My strategy for the first run was simple, go easy over all of the obstacles and try out the rear steer. Driving the truck was going to be a handful since my right foot was on the gas pedal, and my left was on the brake. My left hand was on the steering wheel full time, while my right hand pulled double duty with the wheel and rear steering toggle switch. To help people learn how to drive on their feet, Don set up the rear steer to not “self-center” after use. This means to keep the rear-end straight you would have to be able to sense/feel what direction it was in while moving and manually make correction using the toggle switch in motion. Did it make learning more difficult? Yes. Did it make it an overall better experience? OH YES!
I pulled the truck away from the shop and moved it toward the starting line to make my first run. I could see Don off to the side of the track. He was going to help me get lined up for the first run, as he lifted his hands up just as an official would to signify a field goal in football, I knew I was on my mark. It’s time…mash the gas!
What happened next? Well a fusion of emotions: excitement, amazement, terror, pain, and pure joy.
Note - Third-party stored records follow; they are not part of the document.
DFT results

Within CCSD(T)//PBE0-D3(BJ), the gas-phase reaction SiH3(NHEt) → SiH3(NH2) + C2H4 (remark: not checked against measurements) is found to have a reaction enthalpy at 298 K of 61.9 kJ/mol.
Within PBE0-D3(BJ), the gas-phase reaction SiMe3(NEt2) + NH3 → SiMe3(NH2) + HNEt2 (remark: not checked against measurements) is found to have a reaction enthalpy at 298 K of -3.2 kJ/mol and an entropy of reaction at 298 K and 1 bar of 32 J/(mol K).
the gas-phase reaction TaH3Cp2 → TaH2Cp2 + H was studied in r2SCAN+rVV10//PBE0-D3(BJ) (remark: not checked against measurements), where its reaction enthalpy at 298 K equals 263.6 kJ/mol.
Within ωB97M-V//ωB97X-D3(BJ), the gas-phase oxidative addition RhCp(CO) + CH4 → RhH(CH3)Cp(CO) (remark: this method missed its lab check on transition metals' reaction enthalpies) is found to have an enthalpy of reaction at 298 K of -67.0 kJ/mol, a Gibbs free energy change for the reaction at 100 °C and 1 bar of -12.2 kJ/mol, a Gibbs free energy change for the reaction at 200 °C and 1 bar of 2.5 kJ/mol, a Gibbs free energy change for the reaction at 300 °C and 1 bar of 17.1 kJ/mol and a Gibbs free energy change for the reaction at 400 °C and 1 bar of 31.3 kJ/mol.
Within ωB97M-V//PBE0-D3(BJ), the gas-phase reaction InMe2(dmp) + HF → InMe2F + NMe2Pr (dmp: 3-dimethylaminopropyl) (remark: not checked against measurements) is found to have a reaction enthalpy at 298 K of -45.8 kJ/mol, a Gibbs energy change on reaction at 298 K and 1 bar of -65 kJ/mol, a Gibbs energy change on reaction at 500 K and 1 bar of -77 kJ/mol and a Gibbs energy change on reaction at 700 K and 1 bar of -87 kJ/mol.
the gas-phase reaction PH2(SMe) → PH + MeSH was studied in ωB97M-V//PBE0-D3(BJ) (remark: not checked against measurements), where its reaction enthalpy at 298 K equals 236.6 kJ/mol, its Gibbs energy change on reaction at 298 K and 1 bar equals 192 kJ/mol, its Gibbs energy change on reaction at 500 K and 1 bar equals 162 kJ/mol and its Gibbs energy change on reaction at 700 K and 1 bar equals 132 kJ/mol.
Within PW6B95-D3(BJ)//ωB97X-D3(BJ), the gas-phase reaction Al(CH3)2Cl + HI → Al(CH3)2I + HCl is found to have an enthalpy of reaction at 298 K of 12.7 kJ/mol.
Within r2SCAN-D4//ωB97X-D3(BJ), the SiH2Cl + SiH3Cl abstraction channel of the gas-phase SiH2Cl2 + SiH3 reaction is found to have an enthalpy of reaction at 298 K of 7.4 kJ/mol.
the gas-phase reaction Cu(P(CH3)3)Cp → CuCp + P(CH3)3 was studied in r2SCAN+rVV10//PBE0-D3(BJ) (remark: not checked against measurements), where its reaction enthalpy at 298 K equals 257.9 kJ/mol.
Within ωB97M-V//PBE0-D3(BJ), the gas-phase reaction ZnCl(NHiPr) → ZnHCl + HN=CMe2 (remark: not checked against measurements) is found to have a reaction enthalpy at 298 K of 78.4 kJ/mol, a Gibbs energy change on reaction at 298 K and 1 bar of 33 kJ/mol, a Gibbs energy change on reaction at 500 K and 1 bar of 1 kJ/mol and a Gibbs energy change on reaction at 700 K and 1 bar of -32 kJ/mol.
the gas-phase reaction IrCl3 + HI → IrCl2I + HCl was studied in CCSD(T)//ωB97X-D3(BJ) (remark: the same calculation in ωB97M-V missed its lab check on transition metals' reaction enthalpies; strong spin-orbit coupling is left out), where its enthalpy of reaction at 298 K equals -61.6 kJ/mol.
the gas-phase formation of Ga(SiH3)F2 and HF from GaF3 and SiH4 by silylation was studied in r2SCAN-D4//ωB97X-D3(BJ) (remark: not checked against measurements), where its enthalpy of reaction at 298 K equals 31.6 kJ/mol.
the gas-phase reaction Pt(MeCp)(CH3)3 → Pt(CH3)2 + cyclo[C(CH3)CH(CH3)CHCHCH] was studied in ωB97M-V//PBE0-D3(BJ) (remark: not checked against measurements), where its reaction enthalpy at 298 K equals 146.0 kJ/mol.
the gas-phase reaction POF3 → PF2O + F was studied in PBE0-D3(BJ) (remark: not checked against measurements), where its reaction enthalpy at 298 K equals 568.3 kJ/mol and its entropy of reaction at 298 K and 1 bar equals 159 J/(mol K).
the gas-phase reaction WF5 → WF4 + F was studied in optB88-vdW//PBE0-D3(BJ), where its reaction enthalpy at 298 K equals 469.3 kJ/mol.
the gas-phase reaction SiH2Cl2 + CH3CH(CH3)OH → SiHCl2OCH(CH3)2 + H2 was studied in r2SCAN-D4//ωB97X-D3(BJ), where its enthalpy of reaction at 298 K equals -116.4 kJ/mol.
Within CCSD(T)//ωB97X-D3(BJ), the gas-phase ligand exchange WF6 + SiCl4 → WClF5 + SiCl3F (remark: not checked against measurements) is found to have an enthalpy of reaction at 298 K of -17.9 kJ/mol.
Within r2SCAN-D4//PBE0-D3(BJ), the gas-phase reaction SiH3I → SiH2 + HI is found to have a reaction enthalpy at 298 K of 321.2 kJ/mol.
Within CCSD(T)//ωB97X-D3(BJ), the gas-phase formation of Ti(SiH3)Cl3 and HCl from TiCl4 and SiH4 by silylation (remark: not checked against measurements) is found to have an enthalpy of reaction at 298 K of 155.8 kJ/mol.
the gas-phase reaction SiI3OCH(CH2N(CH3)2)(CH3) → SiI2OCH(CH2N(CH3)2)(CH3) + I was studied in PBE0-D3(BJ), where its reaction enthalpy at 298 K equals 245.1 kJ/mol and its entropy of reaction at 298 K and 1 bar equals 134 J/(mol K).
Within PBE0-D3(BJ)//ωB97X-D3(BJ), the gas-phase protolysis Ni(CH2CHCH2)Cp + HCOOH → Ni(CH2CHCH2)(HCOO) + CpH (remark: the same calculation in ωB97M-V missed its lab check on transition metals' reaction enthalpies) is found to have an enthalpy of reaction at 298 K of 33.8 kJ/mol.
Within ωB97M-V//PBE0-D3(BJ), the gas-phase reaction Rh(EtCp)(cod) → Rh(cyclo[C(CH2)CHCHCHCH])(cod) + CH3 (cod: 1,5-cyclooctadiene) (remark: not checked against measurements) is found to have a reaction enthalpy at 298 K of 335.1 kJ/mol.
the gas-phase reaction TeH(NiPr2) → TeH(NHiPr) + propene was studied in PBE0-D3(BJ) (remark: not checked against measurements), where its reaction enthalpy at 298 K equals 75.0 kJ/mol and its entropy of reaction at 298 K and 1 bar equals 190 J/(mol K).
Within rev-vdW-DF2//PBE0-D3(BJ), the gas-phase reaction Al(C2H5)2I → Al(C2H5) + CH3CH2I (remark: not checked against measurements) is found to have a reaction enthalpy at 298 K of 277.4 kJ/mol.
the gas-phase reaction CH3F → CH3 + F was studied in optB88-vdW//PBE0-D3(BJ) (remark: not checked against measurements), where its reaction enthalpy at 298 K equals 474.7 kJ/mol.
Within CCSD(T)//PBE0-D3(BJ), the gas-phase reaction Si(NMe2)3(NEtMe) → SiH(NMe2)3 + MeN=CHMe (remark: not checked against measurements) is found to have a reaction enthalpy at 298 K of 145.4 kJ/mol.
Within r2SCAN-D4//ωB97X-D3(BJ), the gas-phase reaction TaI5 + CH3OH → Ta(CH3O)I4 + HI (remark: the same calculation in ωB97M-V missed its lab check on transition metals' reaction enthalpies) is found to have an enthalpy of reaction at 298 K of -60.7 kJ/mol.
Within ωB97M(2)//PBE0-D3(BJ), the gas-phase reaction SiF3(NEt2) → SiHF3 + EtN=CHMe (remark: not checked against measurements) is found to have a reaction enthalpy at 298 K of 146.5 kJ/mol.
Within r2SCAN-D4//PBE0-D3(BJ), the gas-phase reaction TiCp(NMe2)3 + H2O → Ti(NMe2)3(OH) + CpH (remark: not checked against measurements) is found to have a reaction enthalpy at 298 K of -3.2 kJ/mol.
the vapor-phase ligand metathesis of Rh(CH2CHCH2)3 with Al(CH3)2Cl giving Rh(CH2CHCH2)2Cl and Al(CH2CHCH2)(CH3)2 was studied in ωB97M-V//ωB97X-D3(BJ) (remark: not checked against measurements), where its enthalpy of reaction at 298 K equals 115.7 kJ/mol, its Gibbs free energy change for the reaction at 100 °C and 1 bar equals 106.2 kJ/mol, its Gibbs free energy change for the reaction at 200 °C and 1 bar equals 103.9 kJ/mol, its Gibbs free energy change for the reaction at 300 °C and 1 bar equals 101.5 kJ/mol and its Gibbs free energy change for the reaction at 400 °C and 1 bar equals 99.2 kJ/mol.
the gas-phase ligand exchange GeCl4 + AlH(CH3)2 → GeHCl3 + Al(CH3)2Cl was studied in ωB97M-V//ωB97X-D3(BJ) (remark: not checked against measurements), where its enthalpy of reaction at 298 K equals -113.5 kJ/mol, its Gibbs free energy change for the reaction at 100 °C and 1 bar equals -118.6 kJ/mol, its Gibbs free energy change for the reaction at 200 °C and 1 bar equals -119.9 kJ/mol, its Gibbs free energy change for the reaction at 300 °C and 1 bar equals -121.2 kJ/mol and its Gibbs free energy change for the reaction at 400 °C and 1 bar equals -122.5 kJ/mol.
the gas-phase reaction Ge(OtBu)4 + H2S → Ge(OtBu)3(SH) + tBuOH was studied in ωB97M-V//PBE0-D3(BJ) (remark: not checked against measurements), where its reaction enthalpy at 298 K equals 8.9 kJ/mol, its Gibbs energy change on reaction at 298 K and 1 bar equals -7 kJ/mol, its Gibbs energy change on reaction at 500 K and 1 bar equals -20 kJ/mol and its Gibbs energy change on reaction at 700 K and 1 bar equals -33 kJ/mol.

My altitude changed several times during the first run, jumps looked like block walls, I saw the sky again and again, felt the power and subtle grace of the machine as I made my way through. Then and there it was done, I finished. I messed up the rear steer and got crossed up near the end, and decided not to chance the last jump. I would do better on my next run I said indignantly. I pulled the truck back over to the start line already lined up for the next run, shut off the fuel and let the motor lean out a couple seconds before killing the motor.
Don and I talked about the run and what I could improve upon for my next run. With that advice, I aced the second run and even caught some air off of the car jump. As the day progressed, I became comfortable with the machine, learning the basics and putting down fast passes while staying on the track.
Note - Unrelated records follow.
Calculated properties

Task: estimate the WC result for a (001) slab of NiCuAl [No. 63] (9.5 Å slab).
Answer: density of states within about 0.2 eV of the Fermi level 0.434 states/eV per atom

Simulation summary

## Pb2Ti3O8 (space group C2/m), gap: HSE06, wavelength: 589, thickness: 500
r2SCAN with spin-orbit coupling, by independent particles and with the shift to HSE06's gap results
spread of the onset of absorption between polarisations with spin-orbit coupling: 0.14 eV
absorption coefficient at 589 nm with spin-orbit coupling: 0 per μm
limiting solar efficiency of a film 500 nm thick with spin-orbit coupling: 1.4 %
electronic permittivity by independent particles with spin-orbit coupling: 5.36
Abbe number with spin-orbit coupling: 15.9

Was my last run as fun? Yes, now I see why people drive monster trucks. They are a blast and there is nothing else like them. I also gained a new respect for the pros that drive them. It takes a lot of skill and courage to push the trucks as hard as they do.
After my last run, I pulled the truck back up in front of the shop and killed the motor for the last time, patted the steering wheel, and was satisfied that I had done well and not broken anything on the truck or myself. Don was overjoyed too about that and was surprised about how much alcohol was still left in the fuel cell!
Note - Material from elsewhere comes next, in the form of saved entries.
r²SCAN gives the niobium zinc boride NbZnB4 [Immm] a mass per unit volume of 6.04 g cm⁻³, a cohesive energy per atom of 5.63 eV/atom and a total DOS at the Fermi energy of 0.244 per eV per atom.

r2SCAN+rVV10 predicts that the silver strontium oxide AgSrO2 [Cmcm] has a mass per unit volume of 6.05 g cm⁻³, an energy above the lowest-energy combination of other phases of 77 meV atom⁻¹, a cohesive energy per atom of 4.34 eV/atom and a total DOS at the Fermi energy of 0.15 per eV per atom.

r²SCAN gives TiPtSi [Pnma] a mass per unit volume of 10.17 g cm⁻³, a cohesive energy per atom of 6.08 eV/atom and a total DOS at the Fermi energy of 0.14 per eV per atom.

r2SCAN+D4 predicts that TiNF [P4/nmm] has a mass per unit volume of 3.91 g cm⁻³.

r2SCAN+rVV10 predicts that the silver iron selenide AgFeSe2 [Pmc21] has a mass per unit volume of 5.67 g cm⁻³ and a cohesive energy per atom of 3.65 eV/atom.

LAK gives the sodium calcium silver oxide NaCaAgO2 [I4mm] a mass per unit volume of 4.43 g cm⁻³.

r2SCAN+rVV10 gives NaCN [Imm2] a mass per unit volume of 1.75 g cm⁻³, an energy above the lowest-energy combination of other phases of 210 meV atom⁻¹ and a cohesive energy per atom of 4.84 eV/atom. In experiments on NaCN (cubic, Fm-3m), the density is 1.6 g/cm³.

r²SCAN predicts that beta-USi2 [P6/mmm] has a mass per unit volume of 8.83 g cm⁻³, a cohesive energy per atom of 5.35 eV/atom and a total DOS at the Fermi energy of 0.67 per eV per atom. Experiment gives USi2 (P6/mmm) a density of 9.25 g/cm³ (β, hexagonal, X-ray).

r²SCAN gives TlZrS2 [P63/mmc] a mass per unit volume of 5.72 g cm⁻³, a cohesive energy per atom of 4.77 eV/atom and a total DOS at the Fermi energy of 0.507 per eV per atom.

r²SCAN gives Cs2HBr3Cl2 [C2/m] a mass per unit volume of 3.39 g cm⁻³, an energy above the lowest-energy combination of other phases of 40 meV atom⁻¹ and a cohesive energy per atom of 2.52 eV/atom.

r²SCAN predicts that the manganese platinum arsenide MnPtAs4 [P2/m] has a mass per unit volume of 8.13 g cm⁻³, a cohesive energy per atom of 3.79 eV/atom and a total DOS at the Fermi energy of 0.241 per eV per atom.

r²SCAN gives intermetallic LaNiPt4 [P-6m2] a mass per unit volume of 15.17 g cm⁻³, an energy above the lowest-energy combination of other phases of 22 meV atom⁻¹, a cohesive energy per atom of 5.97 eV/atom and a total DOS at the Fermi energy of 0.69 per eV per atom.

r2SCAN+rVV10 predicts that α-MnS [Fm-3m] has a mass per unit volume of 4.24 g cm⁻³, an energy above the lowest-energy combination of other phases of 13 meV atom⁻¹ and a cohesive energy per atom of 4.36 eV/atom. Measurements on MnS (Fm-3m) find a density of 4 g/cm³ and a cohesive energy of 773.7 kJ/mol, or 4.009 eV per atom (enthalpy of atomisation at 298 K).

r2SCAN+D3 predicts that the barium nitride BaN [C2/m] has a mass per unit volume of 5.22 g cm⁻³ and an energy above the lowest-energy combination of other phases of 0 meV atom⁻¹.

rev-vdW-DF2 gives NbBr2F2 [I4/mmm] a mass per unit volume of 3.85 g cm⁻³, an energy above the lowest-energy combination of other phases of 128 meV atom⁻¹ and a total DOS at the Fermi energy of 0.90 per eV per atom.

GGA-PBEsol predicts that the lanthanum platinum silicide LaPtSi3 [I4mm] has a mass per unit volume of 7.72 g cm⁻³ and a total DOS at the Fermi energy of 0.29 per eV per atom.

r2SCAN+rVV10 gives K6HCl3 [P3m1] a mass per unit volume of 1.56 g cm⁻³, an energy above the lowest-energy combination of other phases of 33 meV atom⁻¹, a cohesive energy per atom of 2.58 eV/atom and a total DOS at the Fermi energy of 0.15 per eV per atom.

r²SCAN gives the ruthenium aluminum silicide Ru4AlSi3 [R3] a mass per unit volume of 8.14 g cm⁻³, an energy above the lowest-energy combination of other phases of 74 meV atom⁻¹, a cohesive energy per atom of 6.00 eV/atom and a total DOS at the Fermi energy of 0.32 per eV per atom.

r²SCAN gives CsCo2Sb2 [I4/mmm] a mass per unit volume of 5.97 g cm⁻³, an energy above the lowest-energy combination of other phases of 168 meV atom⁻¹, a cohesive energy per atom of 3.16 eV/atom and a total DOS at the Fermi energy of 0.34 per eV per atom.

r²SCAN predicts that the sodium gold germanide Na2Au3Ge [R-3m] has a mass per unit volume of 9.99 g cm⁻³, an energy above the lowest-energy combination of other phases of 39 meV atom⁻¹, a cohesive energy per atom of 3.04 eV/atom and a total DOS at the Fermi energy of 0.25 per eV per atom.

r²SCAN predicts that Ti2CH2 [P-3m1] has a mass per unit volume of 4.39 g cm⁻³, an energy above the lowest-energy combination of other phases of -101 meV atom⁻¹, a cohesive energy per atom of 5.17 eV/atom and a total DOS at the Fermi energy of 0.17 per eV per atom.

r2SCAN+rVV10 gives CdSb2Te4 [R-3m] a mass per unit volume of 6.54 g cm⁻³, an energy above the lowest-energy combination of other phases of 21 meV atom⁻¹ and a cohesive energy per atom of 2.64 eV/atom.

r²SCAN gives Zr2Nb2MoAl [Cmcm] a mass per unit volume of 7.16 g cm⁻³, a cohesive energy per atom of 5.78 eV/atom and a total DOS at the Fermi energy of 1.127 per eV per atom.

r²SCAN gives Ba3ReN4I [I4/mcm] a mass per unit volume of 6.24 g cm⁻³, an energy above the lowest-energy combination of other phases of 217 meV atom⁻¹ and a cohesive energy per atom of 4.66 eV/atom.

By this time, the sun was setting and all of us were getting hungry. So, we took a few more pics and bid Don and his wife Rajena good bye and thanked them for one of the best experiences of my life. After driving a monster truck, my Ridgeline just didn’t feel right. It was too quiet and way too smooth. As we pulled away from the shop I was asked if I had fun and I said, “Yes, I want to come back and do it again in the spring!”. Hurry up winter I’ve got the itch again and the only fix is the roar of the monster truck!